Using the text on gaming websites, decide whether each statement agrees with it. Reply yes or no to each and quote the words that decide it.
1. The largest house mentioned on the page for The Sims Resource is a mansion of 62,000 square feet.
2. Some worthy Japanese games are never officially released in America.
3. The importgaming.com site has news and reviews of Samurai Spirits 2.

- [Text provided]
..........
EW Staff
March 03, 2000 AT 05:00 AM EST

The Sims Resource (sims.xtremesimz.com)
SimCity creator Will Wright’s latest masterpiece, The Sims, is an instant hit, and fan sites dedicated to the quirky people simulator are sprouting up faster than lame dot-com commercials. Need to stock your neighborhood with celebrity Sims? This site offers an eclectic hodgepodge of TV and movie characters, including Darth Maul, Homer Simpson, Tony Soprano, and, uh, Judy Garland. There’s also furniture, wall murals, and other goodies available for download. You can even acquire entire houses, including a 26,000-square-foot mansion. You’ll have to design your own Robin Leach Sim if you want a tour, though. A

importgaming.com (www.importgaming.com)
A painful reality for American console addicts is that their Japanese counterparts get dibs on some of the niftiest videogames long before they do. Even worse, some worthy games never get officially released here. The result is a thriving U.S. niche market for made-in-Japan titles. But while plenty of e-tailers sell Japanese-bred games, sites such as this are a rarer breed. Here, impatient button mashers can find loads of news and reviews of Samurai Spirits 2, Dance Dance Revolution, and other hits that are hot in the Land of the Rising Sun. Be sure to pay special attention to each review’s importability blurb, which warns non-Japanese-reading and -speaking players whether they’ll need a Berlitz crash course to find their way around a game. B

Independent Games Festival 2000 (www.gdconf.com/indiegames)
..........
- [Data for analysis]
{"compound": "Ca₂Zn₃", "space_group": "Pnna", "method": "ML-r2SCAN+rVV10", "Fermi-surface rms average of vF [×10⁵ m/s]": 4.9}
{"compound": "Ni₂GaPO₆", "space_group": "R3", "method": "ML-r2SCAN+U and HSE06", "largest ωLO among the polar modes [cm^-1]": 917}
{"compound": "Ba₂TiNb₄O₉", "space_group": "P4/mmm", "method": "ML-r²SCAN", "longitudinal acoustic velocity [km/s]": 7.2}
{"compound": "Cu₂ZnTe₆", "space_group": "P-31m", "method": "ML-r2SCAN+rVV10", "Young's modulus (Y) [GPa]": 56}
{"compound": "Sr₅TiTeAs₄", "space_group": "P-62m", "method": "ML-r2SCAN+rVV10 and r2SCAN", "maximum TSM electromechanical coupling k² [%]": 1}
{"compound": "NaCaAs", "space_group": "P-62m", "method": "ML-r2SCAN+rVV10 shifted to the HSE06 gap", "n(E ⊥ c) at 589 nm": 3.2}
{"compound": "Mn6RuPt", "space_group": "P4/mmm", "method": "ML-r²SCAN", "Young's modulus (Y) [GPa]": 193}
{"compound": "ZnFeSi", "space_group": "P-62m", "method": "ML-r²SCAN", "density of states at the Fermi level [per eV per atom]": 0.35}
# Output of a DFT surrogate for known or invented materials (not first-principles results)

1. cubic ScAl3 (111)/monoclinic Pd7Se2 (10-1) interface: ML-r2SCAN+rVV10 (remark: this method failed a lab check) ideal work of separation (W_sep) 3.39 J/m^2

Surrogate-model predictions for real and hypothetical materials

According to ML-r2SCAN, the interface between crystalline Hf$_3$VN$_4$ and a-ZrO$_2$, with 2 interfacial O atoms per nm² (remark: a learned potential made the glass; this method failed a lab check) has an effective work function of 3.64 eV.

According to ML-r2SCAN, the interface between SnSi and a-ZrO$_2$ (remark: a learned potential made the glass; this method failed a lab check) has an effective work function of 3.99 eV.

* Y4Ni2AlGe4 [C2/m]: ML-r²SCAN plasma frequency 2.47 eV
* Ag$_{4}$Au$_{10}$MgNbPt [Cmmm]: ML-r²SCAN plasma frequency 4.37 eV
* AuBiLi [F$\bar{4}$3m]: ML-r²SCAN plasma frequency 6.05 eV
* GaPPdSr [P4/nmm]: ML-r²SCAN plasma frequency 4.49 eV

Values estimated by a neural network for possibly hypothetical materials (not first-principles results).

compound  symmetry  case  functional  remark  result
orthorhombic BeHf4N4Zn3  Pmma  -  ML-DFT-r2SCAN  -  estimated bandgap 0.00 eV
cubic Au  Fm-3m  Ru at infinite dilution  ML-DFT-r2SCAN  -  solution energy relative to the elemental solute 1.41 eV
In3AlAs4  P-43m  Ge on As's site  ML-DFT-HSE06  further charges may be stable  acceptor ionization energy (0/-1) 0.13 eV
ML tin disulfide/rhodium(100) interface  -  -  ML-r2SCAN+rVV10  -  unrelaxed work of adhesion 5.81 J/m²
glassy Si21Mg13.2Y7O45.3N13.5  -  -  ML-DFT-r2SCAN  a learned potential made the glass  formation energy -2.62 eV per atom
pyrochlore O7Ru2Tb2  -  neutral oxygen vacancy, O-rich conditions  ML-DFT-r2SCAN  -  formation energy 4.07 eV
hexagonal C4CaHg  P6/mmm  -  ML-r2SCAN, quasi-harmonic to first order  -  α_V/3 at 300 K (r2SCAN) 13.1 ppm/K
triclinic O13Se5Y2  P-1  (001) surface plane  ML-r2SCAN+D4  -  ionization potential (IP) 6.45 eV
crystalline Ti3Ag/a-Al2O3 interface  -  -  ML-DFT-r2SCAN  a learned potential made the glass; this method failed a lab check  effective gate work function φ_m,eff 3.75 eV
monoclinic Ba2F16OsRa2Sn  Cc  (010) surface plane, from the bulk band edges  ML-DFT-r2SCAN  -  ionization potential (IP) 5.58 eV
monoclinic Ir3O10Sr4  P21/c  (001) surface plane  ML-DFT-r2SCAN  -  specific surface energy 0.87 J/m²
interface of Sr0.5Ca0.5TiO3 with potassium tantalate (substrate: Ba0.5Sr0.5TiO3(001))  -  -  an ML model of a dielectric-dependent hybrid with spin–orbit coupling  this method failed a lab check  E_v(Sr0.5Ca0.5TiO3) - E_v(KTaO3) 0.37 eV
tetragonal BiLaO2Te  I4mm  300 K  ML-DFT-r2SCAN  -  isotopically pure lattice thermal conductivity 1.94 W/m-K
antimony deposited on F-terminated diamond(100)  -  -  ML-DFT-r2SCAN  -  interfacial energy σ -3.24 J/m²
β-In0.5Ga1.5O3/β-Al1.5In0.5O3 on β-Al0.25In0.25Ga1.5O3(001)  -  -  an ML model of a dielectric-dependent hybrid with spin–orbit coupling  this method failed a lab check  E_c(β-Al1.5In0.5O3) - E_c(β-In0.5Ga1.5O3) 1.10 eV
triclinic Cl6Rb2SnZn  P1  -  ML-r2SCAN+rVV10  -  hole effective mass 1.43 m_e
interface of InAlP (In fraction 0.0625) with Al0.875Ga0.125As0.875P0.0625Sb0.0625 (substrate: InP(110))  -  -  ML-HSE06 with spin–orbit coupling  this method failed a lab check  E_v(In0.0625Al0.9375P) - E_v(Al0.875Ga0.125As0.875P0.0625Sb0.0625) -0.40 eV
monoclinic Al3N5SiZn  Cm  -  ML-DFT-r2SCAN  -  hole effective mass 1.61 m_e
Ni(001) on AlN(11−20) (wurtzite structure)  -  -  ML-r2SCAN+rVV10 with HSE06 band edges  -  Schottky barrier Φ_n 3.09 eV
Al0.3125Ga0.6875As/In0.1875Al0.0625Ga0.75As0.5P0.5 on GaAs(110)  -  -  ML-HSE06 with spin–orbit coupling  this method failed a lab check  E_v(Al0.3125Ga0.6875As) - E_v(In0.1875Al0.0625Ga0.75As0.5P0.5) 0.06 eV
tetragonal AgIr3O12Te2Y  I4mm  -  ML-DFT-r2SCAN  -  estimated bandgap 0.00 eV
amorphous Hf oxynitride with 41% N  -  -  ML-r2SCAN with HSE06's shift  a learned potential made the glass; this method failed a lab check  estimated Tauc-plot optical bandgap 3.38 eV
monoclinic BaO6Se2Zn  P21/c  -  ML-DFT-r2SCAN  -  rigidity modulus 15.4 GPa
interface of β-AlGaO3 with β-(Al0.375Ga0.625)2O3 (substrate: β-Al0.25In0.5Ga1.25O3(010))  -  -  an ML model of a dielectric-dependent hybrid with spin–orbit coupling  this method failed a lab check  E_c(β-Al0.75Ga1.25O3) - E_c(β-AlGaO3) -0.28 eV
Approximate values from a learned model for known or invented materials (not calculations):

ML-HSE predicts that the (101) surface of ZnBeSe2 (space group Pm) (from the bulk band edges) has an IP of 6.25 eV.
ML-r²SCAN predicts that the (10-1) surface of CaV2O6 (space group C2/m) (from the bulk band edges) has an IP of 8.10 eV.
ML-HSE gives Br4 Ca10 Cl6 O3 S2 (010) (space group P2_1/c) (from the bulk band edges) an IP of 6.23 eV.
ML-HSE gives the (110) surface plane of Bi2Ti2O7 (bismuth pyrotitanate) (space group Ima2) (from the bulk band edges) an IP of 6.75 eV.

Neural-network predictions for materials that may not exist.

With ML-r²SCAN+rVV10, we obtain for amorphous Ga0.56Al0.32La0.07Si0.05O1.53 (remark: a learned potential made the glass) an E-modulus of 116 GPa.
With ML-r²SCAN+rVV10, we obtain for amorphous Hf0.65W0.25B0.1O2.2 (remark: a learned potential made the glass) an E-modulus of 90 GPa.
formula; symmetry; method; estimated bandgap [eV]
Sc10Tc3Sb4PPt2; P63/mmc; ML-r²SCAN; 0.00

Predictions of a model fitted to DFT for real and hypothetical materials.

Calculations on ZnAsS3 (space group No. 12) (at a temperature of 300 K) with ML-r2SCAN+rVV10 yield a lattice thermal conductivity at a grain size of 100 nm of 1.21 W/mK.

ML-r2SCAN+rVV10 gives glassy (ZrO₂)₀.₆₁(PbO)₀.₂₄(TiO₂)₀.₁₅ (remark: a learned potential made the glass) a Young modulus of 92 GPa.

ML-r2SCAN+rVV10 predicts that C₃H₄LiN₇O [P-1] (remark: without LO-TO splitting) has a highest Γ-point phonon frequency of 3424 cm⁻¹.

ML-r2SCAN+rVV10 with HSE06 band edges predicts that TiSi₂(010) [Cmcm] deposited on corundum-type Mg₄Nb₂O₉(0001) (remark: this method failed a lab check) has an electron barrier height of 0.7 eV.

ML-r²SCAN predicts that an amorphous SiO₂/HfO₂ stack with an oxide layer whose cations are 75% protactinium and 25% boron (remark: a learned potential made the glass; this method failed a lab check; the HfO2 is largely crystalline) has a Vth change of -0.23 V.

ML-r2SCAN with HSE06 band edges gives a NiZn contact on AlSb(001) (remark: this method failed a lab check) an electron barrier height of 0.9 eV.

ML-r²SCAN predicts that amorphous Hf74Ta17Mo9 oxide (remark: a learned potential made the glass) has a DC dielectric constant of 19.

an ML model of the study of adsorption in HSE06 (starting from r2SCAN's structures) predicts that the (114) surface plane of Ti-Y compound TiY₃ [I4/mmm] has a ΔE_H* (HSE06) of -1.2 eV.

ML-r²SCAN gives RaMgZnO3 [Cmcm] an average electron effective mass of 0.3 m0.

ML-r2SCAN+rVV10 gives tetragonal CuAl₂(110) on a trigonal MgCl₂(0001) substrate (remark: this method failed a lab check) an ideal work of separation of 0.2 J m⁻².

ML-r2SCAN+rVV10 with HSE06 band edges gives a Ce(001)/ZnGa₂O₄(001) stack an electron barrier height of 0.1 eV.

ML-r2SCAN with HSE06's shift gives glassy Hf₀.₇₄Lu₀.₂₆O₁.₀₅₅N₀.₅₄₃ (remark: a learned potential made the glass; this method failed a lab check) an estimated optical band gap Eg from the Tauc plot of 3.6 eV.

ML-r²SCAN gives the Ba_In + In_Ba antisite pair in barium indium niobate [C2/m] (charge: 0) an E_f (close antisite pair) of 3.9 eV.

# A fitted model's guesses for possibly hypothetical materials

When C16H22OLa [P-1] is calculated with ML-r²SCAN+rVV10, the hole mass is 8.6 m_e.

We ran ML-r2SCAN on Au1 F14 Tl2 U1 Yb1 [I$\bar{4}$m2] and found that its hole mass is 7.1 m_e.

When Ca3 Cl8 Na2 [C2/m] is calculated with ML-r²SCAN+rVV10, the hole mass is 5.1 m_e.

We ran ML-r2SCAN on Cr2 K1 Nb1 S4 [Ama2] and found that its hole mass is 3.3 m_e.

# ML estimates for real and hypothetical materials

ML-r2SCAN+rVV10 run on Pb(001) on TiN(001) (rock salt structure) (remark: this method failed a lab check) finished: contact angle = 25 deg
ML-r²SCAN run on Nb5Ge2As in I4/mcm finished: reflectance at a wavelength of 550 nm = 50 %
# Output of a DFT surrogate (not calculations)

With ML-r²SCAN+rVV10 shifted to the HSE06 gap, we obtain for Cs2Li2SnTe4 (Fmm2) a direct absorption at 589 nm of 0.1 per μm.

Calculations on ThSiF6 (P-1) with ML-DFT-r2SCAN yield an isochoric specific heat at 298 K of 0.453 J/(g K).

Neural-network predictions for possibly hypothetical materials (not simulated directly)

ML-r2SCAN+rVV10 with HSE06 band edges predicts that Rh(001) on YPO4(100) (zircon structure) has a φ$_{Bn}$ of 4.1 eV.
ML-r2SCAN+rVV10 with HSE06 band edges predicts that the CoAl(110)/TiO$_{2}$(100) (rutile type) interface has a φ$_{Bn}$ of 0.3 eV.
ML-r2SCAN+rVV10 with HSE06 band edges predicts that Sr(111) on LaOCl(001) (matlockite structure) has a φ$_{Bn}$ of 0.5 eV.
ML-r2SCAN+rVV10 with HSE06 band edges gives the Mg(0001)/spinel-structured MgAl$_{2}$O$_{4}$(001) interface a φ$_{Bn}$ of 2.3 eV.
ML-r2SCAN+rVV10 with HSE06 band edges gives the Rh(111)/Ca-terminated orthorhombic perovskite-structured CaSnO$_{3}$(010) interface a φ$_{Bn}$ of 0.9 eV.
ML-r2SCAN+rVV10 with HSE06 band edges gives the Zr(0001)/rock salt-structured KCl(110) interface a φ$_{Bn}$ of 1.4 eV.
ML-r2SCAN+rVV10 with HSE06 band edges predicts that Os(0001) on NaF(110) (rock salt structure) has a φ$_{Bn}$ of 3.8 eV.
ML-r2SCAN+rVV10 with HSE06 band edges predicts that the Mg(0001)/rock salt-structured BaO(001) interface has a φ$_{Bn}$ of 0.6 eV.
ML-r2SCAN+rVV10 with HSE06 band edges gives the In(101)/orthorhombic perovskite-structured LaGaO$_{3}$(010) interface a φ$_{Bn}$ of 2.4 eV.
ML-r2SCAN+rVV10 with HSE06 band edges gives the Ir(001)/orthorhombic perovskite-structured YAlO$_{3}$(100) interface a φ$_{Bn}$ of 3.8 eV.
ML-r2SCAN+rVV10 with HSE06 band edges predicts that CoAl(110) on BaO(110) (rock salt structure) has a φ$_{Bn}$ of 0.6 eV.
ML-r2SCAN+rVV10 with HSE06 band edges predicts that the Ga(010)/scheelite-structured LiYF$_{4}$(101) interface has a φ$_{Bn}$ of 4.1 eV.
ML-r2SCAN+rVV10 with HSE06 band edges predicts that the TiAl(101)/rock salt-structured SrO(001) interface has a φ$_{Bn}$ of 1.0 eV.
ML-r2SCAN+rVV10 with HSE06 band edges gives Hf(0001) on Li3PO4(010) (lithiophosphate structure) a φ$_{Bn}$ of 3.1 eV.
ML-r2SCAN+rVV10 with HSE06 band edges predicts that the Ga(010)/B-type pentoxide-structured Nb$_{2}$O$_{5}$(100) interface has a φ$_{Bn}$ of 0.3 eV.
ML-r2SCAN+rVV10 with HSE06 band edges predicts that TiN(001) on PbWO4(101) (scheelite structure) has a φ$_{Bn}$ of 0.8 eV.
One europium and one zinc atom with their lattice sites swapped in hexagonal EuZn₅ (space group P6/mmm) (charge: 0) was studied in ML-r2SCAN, where its energy cost of swapping two nearby atoms equals 3.14 eV.

A (001)-oriented surface of monoclinic Ni₃Al₂Si₄ (space group C2) was studied in ML-r2SCAN, where its E_ads of OH (r2SCAN) equals -1.23 eV.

Properties predicted by machine learning for possibly hypothetical materials:

(001) orthorhombic Al2PuBa4As2S12 surface (No. 62), from the bulk band edges by ML-DFT-HSE06 -> ionization energy 5.83 eV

CaAu5/SiGe(110) interface by ML-r²SCAN -> interfacial energy γ 0.34 J/m²
tetragonal Mn4ZnS5 (I-4m2) by ML-r²SCAN and r²SCAN+rVV10 -> high-frequency relative permittivity 5.43
monoclinic NiO2 (C2) by ML-r²SCAN, quasi-harmonic to first order -> r2SCAN-calculated average linear thermal expansivity at T = 300 K 6.3 10⁻⁶/K
AuHfGa2 (P4/mmm), (111) surface by ML-GGA-PBEsol -> work function 4.40 eV
amorphous Bi0.55Ta0.26Ge0.16Al0.03Ox by ML-r²SCAN (remark: a learned potential made the glass) -> static dielectric constant ε_0 22.7
Fd-3m Ge(100)/R3c Ag3AsS3(11-20) interface by ML-r²SCAN+rVV10 with HSE06 band edges -> hole barrier from Ge into Ag3AsS3 0.80 eV
SrMg8Cd7Te4Se12 (P1) by ML-HSEsol -> E_f -1.07 eV/atom
cubic Ti3Sb2Ru3Au (F-43m) by ML-r²SCAN -> shear modulus of elasticity 50 GPa
orthorhombic In4Pd5Fe (110) surface (Cmmm) by ML-r²SCAN -> work function 4.46 eV
Al0.1875Ga0.8125P0.5625Sb0.4375/InxAl1−xAs (x = 0.625) heterostructure grown on InP(001) by ML-HSE06 with spin–orbit coupling (remark: this method failed a lab check) -> electron barrier from Al0.1875Ga0.8125P0.5625Sb0.4375 into In0.625Al0.375As -0.35 eV
Ra2MgCaO4 (P4/mmm) by ML-r²SCAN -> electron band mass 0.49 m₀
CuAu(101) on HfSiO4(101) (zircon structure) by ML-r²SCAN+rVV10 (remark: this method failed a lab check) -> work of separation 1.01 J/m²
monoclinic InLiSi2Se6 (20-1) surface (Cc) by ML-r²SCAN -> γ_surf 0.26 J/m²
tetragonal AlAgLi2As2 (I-42d) by ML-r²SCAN+rVV10 -> electron band mass 0.149 m₀
Pnma LaCrO3(100) on Pna21 CdP2(100) by ML-r²SCAN+rVV10 (remark: this method failed a lab check) -> work of separation 0.96 J/m²
AcBr3 (P63/m), interstitial Br, in the growth that favours it most by ML-r²SCAN+rVV10 with HSE06 band edges (remark: further charges may be stable) -> formation energy (E_F = E_g/2) 2.61 eV
amorphous silicon tantalum oxynitride (Si0.71Ta0.29O1.355N0.527) by ML-r²SCAN (remark: a learned potential made the glass) -> formation energy per atom -2.29 eV/atom
Tb5S7 (C2/m) by ML-r²SCAN -> bulk modulus K 84 GPa
monoclinic Ir2Mg2Si3 (C2/m) by ML-r²SCAN -> shear modulus of elasticity 70 GPa
Fm-3m K2SnCl6(110) on Pm-3m KHgF3(110) by ML-r²SCAN+rVV10 (remark: this method failed a lab check) -> work of separation 0.47 J/m²
rhombohedral HgSr2O3 (01-12) surface (R-3), from the bulk band edges by ML-r²SCAN+U -> ionization energy 4.35 eV
Zr5Si3 on ZnO(10-10) by ML-r²SCAN with HSE06 band edges (remark: this method failed a lab check) -> n-type Schottky barrier height -0.20 eV
monoclinic C8H12CdN10O2 (Cc) by ML-r²SCAN+rVV10 -> valence-band hole effective mass 14.4 m₀
amorphous Te0.31Ge0.27S0.26Se0.16 by ML-r²SCAN (remark: a learned potential made the glass) -> static dielectric constant ε_0 11.8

Values estimated by a neural network for real and hypothetical materials (not simulated directly):

Within ML-r2SCAN+rVV10, amorphous Zr87Al13 oxide (remark: a learned potential made the glass) is found to have a Young's modulus of 142 GPa.

melt-quenched amorphous 63.9B2O3·36.1WO3 was studied in ML-r2SCAN+rVV10 (remark: a learned potential made the glass), where its Young's modulus equals 32.8 GPa.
..........
- [Exercise result]
1. No: "entire houses, including a 26,000-square-foot mansion".
2. Yes: "some worthy games never get officially released here".
3. Yes: "impatient button mashers can find loads of news and reviews of Samurai Spirits 2".